It is apparently seen in Table 1 that the value of exchange current density (I 0) for LiFe0.98Y0.02PO4/C electrode is remarkably higher than that of LiFePO4/C. This result implies that the LiFe0.98Y0.02PO4/C electrode has better electrochemical activity, which leads to the enhanced high rate performance of LiFePO4/C material.

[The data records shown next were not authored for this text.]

First-principles data

GGA-PBEsol gives the (110) zinc-blende SiGe surface (7.9 Å slab, dangling bonds saturated with H) a distance between the film's outermost nuclei other than H of 5.842 Å and a shortest distance between two atoms other than H of 2.390 Å.
GGA-PBEsol gives the (0001) 4H-Ge surface (P6_3/mmc, hexagonal) (13.2 Å slab, dangling bonds saturated with H) a distance between the film's outermost nuclei other than H of 10.58 Å and a shortest distance between two atoms other than H of 2.447 Å.
LDA predicts that the (10-10) hexagonal SnGe surface (P6_3mc, hexagonal) (11.1 Å slab, dangling bonds saturated with H) has a distance between the film's outermost nuclei other than H of 8.545 Å and a shortest distance between two atoms other than H of 2.603 Å.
{"formula": "rhombohedral molybdenum disulfide", "case": "As_Mo", "xc": "DD-RSH-CAM", "remark": "this method missed its lab check", "(-1/0) level relative to the valence band maximum [eV]": 0.17, "(-1/0) level's depth below the conduction band minimum [eV]": 1.21}
{"formula": "reaction tmeda* → CH3N(CH3)CH2CHN(CH3)CH3* + H* on Co(0001)", "case": "tmeda: tetramethylethylenediamine", "xc": "RPBE//rev-vdW-DF2", "remark": "the reactant is unbound in this method, so this means little", "activation energy from the adsorbed reactant [eV]": 0.61}
{"formula": "Pt(111) surface with an adatom", "case": "reaction Pt* + 2 HCl(g) + 2 NH3(g) → PtCl2(NH3)2(g) + H2(g) at the added Pt atom (originally bonded to 3 Pt), 1.67 nm^2 surface supercell", "xc": "rev-vdW-DF2//r2SCAN+rVV10", "remark": "not checked against measurements; its electronic state is in doubt; r2SCAN+rVV10's magnetism here may be an artefact", "energy change of the overall reaction per etched atom [eV]": -1.76}
{"formula": "reaction Al(acac)(CH3)* → Al(acac)* + CH3* on Al/Ir-terminated IrAl(110)", "case": "acac: acetylacetonate", "xc": "r2SCAN+rVV10//rev-vdW-DF2", "remark": "the same calculation in rev-vdW-DF2 missed its lab check", "activation energy from the adsorbed reactant [eV]": 0.84}
{"formula": "otherwise H-covered Si(110)", "case": "reaction Ge2H6(g) → GeH3* + GeH3* (dissociative adsorption) at two bonded surface atoms (bare Ge and bare Ge), 1.25 nm² cell", "xc": "transition-state theory on HSE06-D3(BJ)//r2SCAN+rVV10", "remark": "r2SCAN+rVV10 missed its lab check on barriers", "log10 k (s⁻¹) for barrier crossing from the adsorbed state, 800 °C": 9.1, "log10 k (s⁻¹) for barrier crossing from the adsorbed state, 1000 °C": 9.6}
{"formula": "isolated neutral P–Nb atom pair", "case": "lowest potential curve found, separated-atom asymptote set to zero", "xc": "scalar-relativistic CCSD(T)", "remark": "not checked against measurements", "pair potential V(r) at r = 0.6 Å [eV]": 665.4, "pair potential V(r) at r = 0.7 Å [eV]": 410.8, "pair potential V(r) at r = 0.8 Å [eV]": 265.2, "pair potential V(r) at r = 0.9 Å [eV]": 172.1, "pair potential V(r) at r = 1 Å [eV]": 110.4, "pair potential V(r) at r = 1.1 Å [eV]": 70.20}
{"formula": "gaseous Ir(NH2)⁺", "case": "quartet, cation of: amidoiridium", "xc": "r2SCAN-D4//ωB97X-D3(BJ)", "remark": "the doublet is spin-contaminated, so the true gap may differ much", "electronic energy difference E(doublet) − E(quartet) [eV]": 0.16}
{"formula": "α2-trititanium aluminide", "xc": "rev-vdW-DF2", "minimum Al-Ti distance [Å]": 2.828, "minimum Ti-Ti distance [Å]": 2.807}
{"formula": "amorphous In-Ga-Zn-O (In:Ga:Zn = 1:3:2)", "case": "O atom (of a hydroxyl; neighbours Ga at 1.86 Å (which has 4 O), Ga at 1.87 Å (4 O); H at 1.046 Å; 1.05 Å from the defect) at interstitial H (charge -1; as a hydroxyl; nearest metals Ga at 2.4 Å, Ga at 2.4 Å, In at 2.6 Å, In at 2.6 Å and Ga at 3.0 Å)", "xc": "LAK on r2SCAN geometries", "remark": "such values missed their lab check; a learned potential made the glass; it may ionize in a larger cell; metals trap two of the electrons, and in HSE06 such forms are almost never as stable as charge +1", "¹⁷O quadrupolar coupling constant C_Q [MHz]": 5.30, "η (EFG)": 0.21}
{"formula": "uncovered (111) face of iridium", "case": "surface Ir atom (bonded to 9 Ir, and to Sn of the adsorbate; level with the adsorbate-free surface's top heavy atom; one of 2 alike) beside intact adsorbed Sn(NMe2)4, θ = 0.98 nm⁻²", "xc": "RPBE ΔSCF on r2SCAN+rVV10 geometries", "remark": "its lab check passed, but had no case like this; partly dissociated, with a bond stretched by over 18%; at best metastable, as a reacted form is lower", "Ir 4f7/2 binding energy (referenced to the Fermi level, calibrated to one measured line) [eV]": 60.31, "binding energy offset of the iridium 4f7/2 photoemission peak from the substrate's own peak [eV]": -0.50}
{"formula": "α-alumina", "sg": "R-3c", "case": "Zn_i, charge state +2, free-carrier scattering neglected, defect concentration 1 × 10²⁰ cm⁻³, directionally averaged", "xc": "r2SCAN + T-matrix and Boltzmann transport", "remark": "this method missed its lab check on dopants that give free carriers; the defect's scattering is probably a little low", "lattice thermal conductivity at 300 K with a boundary scattering length of 20 nm [W/mK]": 10.4, "lattice thermal conductivity at 300 K with a boundary scattering length of 100 nm [W/mK]": 16.3, "lattice thermal conductivity at 300 K with a boundary scattering length of 1000 nm [W/mK]": 24.0}
{"formula": "Si-substituted Pbca ZrO2 (antipolar orthorhombic), Si/(all cations) = 6.25%", "case": "epitaxial constraint: polar phase (001), biaxial strain +3%, orientation of lowest energy for this phase, 1 SQS, Zr30Si2O64", "xc": "r2SCAN+rVV10", "average Bader charge per Si atom [e]": 3.27, "average Bader charge per Zr atom [e]": 2.69, "average Bader charge per O atom [e]": -1.36}
{"formula": "missing nitrogen atom near the interface of Al0.25Ga0.75N coherently grown on GaN(0001)", "case": "6.0-Å depth in Al0.25Ga0.75N relative to interface 1, where Al0.25Ga0.75N meets the (0001) Ga-face of GaN, 1 bonds to Al and 3 to Ga", "xc": "HISS", "remark": "one site in one model; the same calculation in HSE06 missed its lab check", "effective correlation energy U for defect charge q = +2 [eV]": -0.19, "effective correlation energy U for defect charge q = +1 [eV]": 2.81, "effective correlation energy U for defect charge q = 0 [eV]": 0.17}
{"formula": "2H-tungsten diselenide", "case": "N_Se-N_Se, polytype 2H, measured unit-cell dimensions, charge q = 0", "xc": "r2SCAN meta-GGA", "remark": "such values missed their lab check, which had only other elements", "Se 3d BE(defective) − BE(pristine), initial state only, 3-atom mean for the lower-valued of 2 kinds of site at 4.3 Å from the defect centre [eV]": -0.06, "initial-state Se 3d core-level binding energy shift relative to the pristine crystal for an atom 4.3 Å from the defect center (higher value of 2 inequivalent site types at that distance) [eV]": -0.02, "initial-state chemical shift of the selenium 3d binding energy for one atom 4.9 Å from the centre of the defect, referenced to the perfect lattice [eV]": -0.03}
{"formula": "OH-terminated hexagonal La2O3(0001) at a coverage of 10.0 OH nm⁻²", "case": "reaction OH* + aniline → NHPh* + H2O, simulation cell cross-section 1.20 nm²", "xc": "ωB97M-V//r2SCAN+rVV10", "remark": "not checked against measurements; the slab has a lower form; the surface has many forms, and lower ones may exist", "reaction energy before product desorption, relative to the separated reactants [eV]": -0.64, "reaction energy to the fully separated products, referenced to the separated reactants [eV]": 0.64, "desorption energy of the gaseous by-product [eV]": 1.28}
{"formula": "N(CH3)2* → CH3NCH2* + H* on Ru(0001)", "xc": "optB88-vdW//rev-vdW-DF2", "remark": "the same calculation in rev-vdW-DF2 missed its lab check", "activation energy from the adsorbed reactant [eV]": 0.49}
{"formula": "a-InGaZnO4 with OH coverage of 6.9 nm⁻²", "case": "surface Ga atom (bonded to 4 O, and to N of the adsorbate; 2.3 Å below the adsorbate-free surface's top heavy atom) beside intact adsorbed HNMe2, θ = 0.86 nm⁻²", "xc": "PBEsol ΔSCF on r2SCAN+rVV10 geometries", "remark": "its lab check passed, but had no case like this; one small patch, and a learned potential made the glass; the surface is metastable, as it has a lower form", "binding energy offset of the gallium 2p3/2 photoemission peak from the substrate's own peak [eV]": 0.45}
{"formula": "Zr2InC MAX phase", "case": "DFT-r2SCAN optimised crystal structure", "xc": "LAK", "areal ballistic conductance for transport normal to the (0001) plane [×10¹⁵ S/m²]": 0.134, "areal ballistic conductance for transport normal to the (10-10) plane [×10¹⁵ S/m²]": 0.421, "areal ballistic conductance for transport normal to the (11-20) plane [×10¹⁵ S/m²]": 0.400, "areal ballistic conductance for transport normal to the (10-11) plane [×10¹⁵ S/m²]": 0.417}
{"formula": "pristine C54-TiSi2(001)", "case": "MoO2Cl2 adsorbed on a full inhibitor layer of acetylacetone (enol) (bound by Hacac → C5H7O2* + H*; 2.6 per nm²), less one molecule per cell,, simulation cell cross-section 1.57 nm²", "xc": "optB88-vdW//r2SCAN+rVV10", "remark": "not checked against measurements; the slab has a lower form", "energy change on adsorption of the intact molecule (negative if bound) [eV]": -4.12}
{"formula": "tetragonal Hf0.5Zr0.5O2 in P42/nmc with Gd at 6.25% and Ce at 3.12% of the cation sites and O vacancies at 1.56% of the O sites for charge neutrality", "case": "relaxed lattice parameters and positions (zero stress), one Zr15Hf14Gd2CeO63 SQS, no configurational averaging", "xc": "HSE06 on r2SCAN+rVV10 geometries", "remark": "the same calculation in r2SCAN+rVV10 missed its lab check", "relative energy with respect to the ferroelectric Pca2_1 phase [meV per formula unit]": 15.7}
{"formula": "As1 In4 P3", "sg": "P-43m", "case": "N_P, ordered phase of the alloy", "xc": "DD-RSH-CAM", "nearest-neighbor N-In distance (charge state 0) [Å]": 2.24, "N displacement from the ideal lattice site, charge state 0 [Å]": 0.00}
{"formula": "NH2/NH-terminated amorphous Si3N4 (4.3 NH2/nm², 4.3 NH/nm²)", "case": "reaction [CH2O3S]H* + RuO4 → [CH2O3S]ORuO2(OH)* at a full inhibitor layer of methanesulfonic acid (bound by MeSO3H + NH2* → CH3SO3* + NH3; 3.4 per nm²), less one molecule per cell,, simulation cell cross-section 1.16 nm²", "xc": "HSE06-D3(BJ)//r2SCAN+rVV10", "remark": "not checked against measurements; its edge-sharing tetrahedra may be unusually reactive; one patch of a glass that a learned potential made; the slab has a lower form", "reaction energy before product desorption, relative to the separated reactants [eV]": -1.78}
{"formula": "amorphous In-Ga-Zn-O (In:Ga:Zn = 1:1:2)", "case": "O atom (neighbours Ga at 1.83 Å (which has 3 O), Ga at 1.86 Å (4 O), Zn at 2.05 Å (4 O); 2.79 Å from the defect) at an O vacancy (charge +1; the missing O was bonded to 1 Ga and 3 Zn; nearest metals Ga at 1.8 Å, Zn at 2.1 Å, Zn at 2.2 Å, Zn at 2.2 Å and In at 2.9 Å)", "xc": "HSE06 on r2SCAN geometries", "remark": "not checked against measurements; a learned potential made the glass; it may ionize in a larger cell; this form is never the stable one in HSE06", "one-third of the trace of the ¹⁷O hyperfine tensor [MHz]": -58.1, "principal ¹⁷O hyperfine coupling constant of smallest magnitude [MHz]": -46.9, "principal ¹⁷O hyperfine coupling constant of intermediate magnitude [MHz]": -47.1, "principal ¹⁷O hyperfine coupling constant of largest magnitude [MHz]": -80.2}
{"formula": "gas-phase dissociative ionization e⁻ + GeHMe2 → GeHMe⁺ + CH3 + 2 e⁻", "xc": "CCSD(T)//ωB97X-D3(BJ)", "remark": "not checked against measurements", "thermochemical onset at 0 K [eV]": 10.57}
{"formula": "TiN(111), with a full layer of O in the places of the next N, and H on one O in three", "case": "Cl atom (in Cl3Hf; bonded to Hf; one of 3 alike) of the adsorbed product of the step O-H* + HfCl4 → O-HfCl3* + HCl, coverage 1.08 per nm²", "xc": "r2SCAN ΔSCF on r2SCAN+rVV10 geometries", "remark": "its lab check passed, but had no case like this; an idealized termination; the product may have lower forms", "Cl 2p3/2 binding energy (referenced to the Fermi level, calibrated to one measured line) [eV]": 198.57}
{"formula": "magnesium aluminate spinel", "case": "Na_Al", "xc": "r2SCAN meta-GGA", "Bader charge on Na for defect charge state q = -2 [e]": 0.84}
{"formula": "gas-phase dissociative ionization e⁻ + CoMe(CO)3 → CoMe(CO)2 + CO⁺ + 2 e⁻", "xc": "PBE0-D3(BJ)//ωB97X-D3(BJ)", "remark": "not checked against measurements; the double hybrid and the other functionals disagree; a ground state's spin is unsure", "thermochemical onset at 0 K [eV]": 15.04}
{"formula": "the reaction AlHI* → AlH* + I* on Al/Ni-terminated NiAl(110)", "xc": "rev-vdW-DF2", "remark": "this method puts whole depositions too far uphill", "reaction energy with each species adsorbed separately [eV]": 0.02}
{"formula": "ZrAl", "sg": "Cmcm", "xc": "PBEsol + defect scattering theory", "remark": "not checked against measurements", "residual resistivity per at.% excess Zr in the dilute limit, with Zr_Al antisite defects [μΩ-cm]": 40.5, "residual resistivity per at.% excess Al in the dilute limit, with Al_Zr antisite defects [μΩ-cm]": 39.4}
{"formula": "w-GaN:Nd with Nd at 16.7% of cation sites", "case": "relaxed lattice parameters and positions (zero stress), one Ga40Nd8N48 SQS, no configurational averaging", "xc": "DFT (PBEsol)", "remark": "not checked against measurements", "a-axis lattice parameter [Å]": 3.306, "unit-cell dimension along the c axis [Å]": 5.301}
{"formula": "amorphous SiO2 with 4.1 Si-CH3 per nm²", "case": "recoil ejection of H from the surface, 1.45 nm² slab at 0 K, outermost H launched along the outward normal, 1 bond to substrate C", "xc": "r2SCAN+rVV10 on r2SCAN geometries", "remark": "not checked against measurements; a learned potential made the glass", "unrelaxed binding energy of H (cost of removal as a neutral atom, all atoms fixed) [eV]": 4.82}
{"formula": "hydroxylated monoclinic ZrO2(001) surface (7.5 bridging OH/nm²)", "case": "surface O atom (bonded to 2 Zr, and to Mo of the adsorbate; 0.2 Å below the adsorbate-free surface's top heavy atom) beside the adsorbed product of the step O-H* + MoO2Cl2 → O-MoO2Cl* + HCl, θ = 0.93 nm⁻²", "xc": "PBEsol ΔSCF on r2SCAN+rVV10 geometries", "remark": "its lab check passed, but had no case like this; the product may have lower forms", "O 1s XPS peak position on a binding-energy scale zeroed at the adsorbate-free surface's vacuum level and calibrated with one measured line [eV]": 535.76, "binding energy offset of the oxygen 1s photoemission peak from the substrate's own peak [eV]": 0.63}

In addition, the inclined line in EIS spectrum can be attributed to the lithium-ion diffusion into the bulk of the electrode material, the so-called Warburg diffusion. The Warburg coefficient σ can be calculated by equation [38] (2):

$$ {Z}_{re}={R}_e+{R}_{ct}+\sigma {\omega}^{-1/2} $$
(2)

where R e is the resistance of the electrolyte, R ct is the charge transfer resistance, and ω is the angular frequency in the low-frequency region and Z re is the real axis resistance in the low-frequency region. Both R e and R ct are kinetics parameters independent of frequency. Then, σ is the slope for the plot of Z re vs the reciprocal root square of the lower angular frequencies (ω −1/2). The plot of Z re vs the reciprocal root square of the lower angular frequencies (ω −1/2) for the LiFePO4/C and LiFe0.98Y0.02PO4/C electrodes are shown in Fig. 9b. The slope of the fitted line is the Warburg coefficient σ. However, the Li+-ion diffusion coefficient is obtained by the following equation [39] (3):

$$ D={R}^2{T}^2/2{A}^2{n}^4{F}^4{C}^2{\sigma}^2 $$
(3)

where R is the gas constant, T is the absolute temperature (K), F is the Faraday constant, A is the surface area of the LiFePO4 cathode, n is the number of electrons during the process of Li+-ion transportation, C is the molar concentration of Li+-ion in the LiFePO4 cathode, and σ is the Warburg coefficient. The Li+-ion diffusion coefficient of the two electrodes is also listed in Table 1. The calculated lithium diffusion coefficient of the LiFePO4/C and LiFe0.98Y0.02PO4/C is 3.2 × 10−14 cm2 s−1 and 9.03 × 10−13 cm2 s−1, respectively. The higher D obtained by doping Y3+ ion can be attributed to creating the defect and increasing disorder of the lattice in LiFePO4/C and leads to the improvement of the electrochemical performance. These results are in good agreement with the charge-discharge characteristics. The above analysis suggests that the improvement of high performance for LiFe0.98Y0.02PO4/C materials can be attributed to the enhancement of the lithium-ion diffusivity in the bulk LiFePO4.

Conclusions

Olivine-structured LiFe1-x Y x PO4/C (x = 0, 0.01, 0.02, 0.03, 0.04, 0.05) composites have been synthesized by liquid-phase precipitation reaction combined with the high-temperature solid-state method. Y3+ ions can enter into the lattice of the olivine LiFePO4 at the Fe sites when the doping content is low. Meanwhile, it can modify the particle morphology, decrease polarization overpotential and charge transfer resistance, increase exchange current density, and thus improve the electrochemical performance of the LiFePO4/C. However, the large doping content of Y3+ ion can form more YPO4 impurity phases, which can weaken the electrochemical performance of LiFePO4/C. The LiFe0.98Y0.02PO4/C showed the best rate capacity and cycling stability among all the samples. The initial discharge capacity of the as-prepared material can reach up to 166.7, 155.8, 148.2, 139.8, and 121.1 mAh g−1 at a rate of 0.2, 0.5, 1, 2, and 5 C, respectively. And, the material retains about 98.8 % of its initial capacity after 100 cycles at 5 C rate.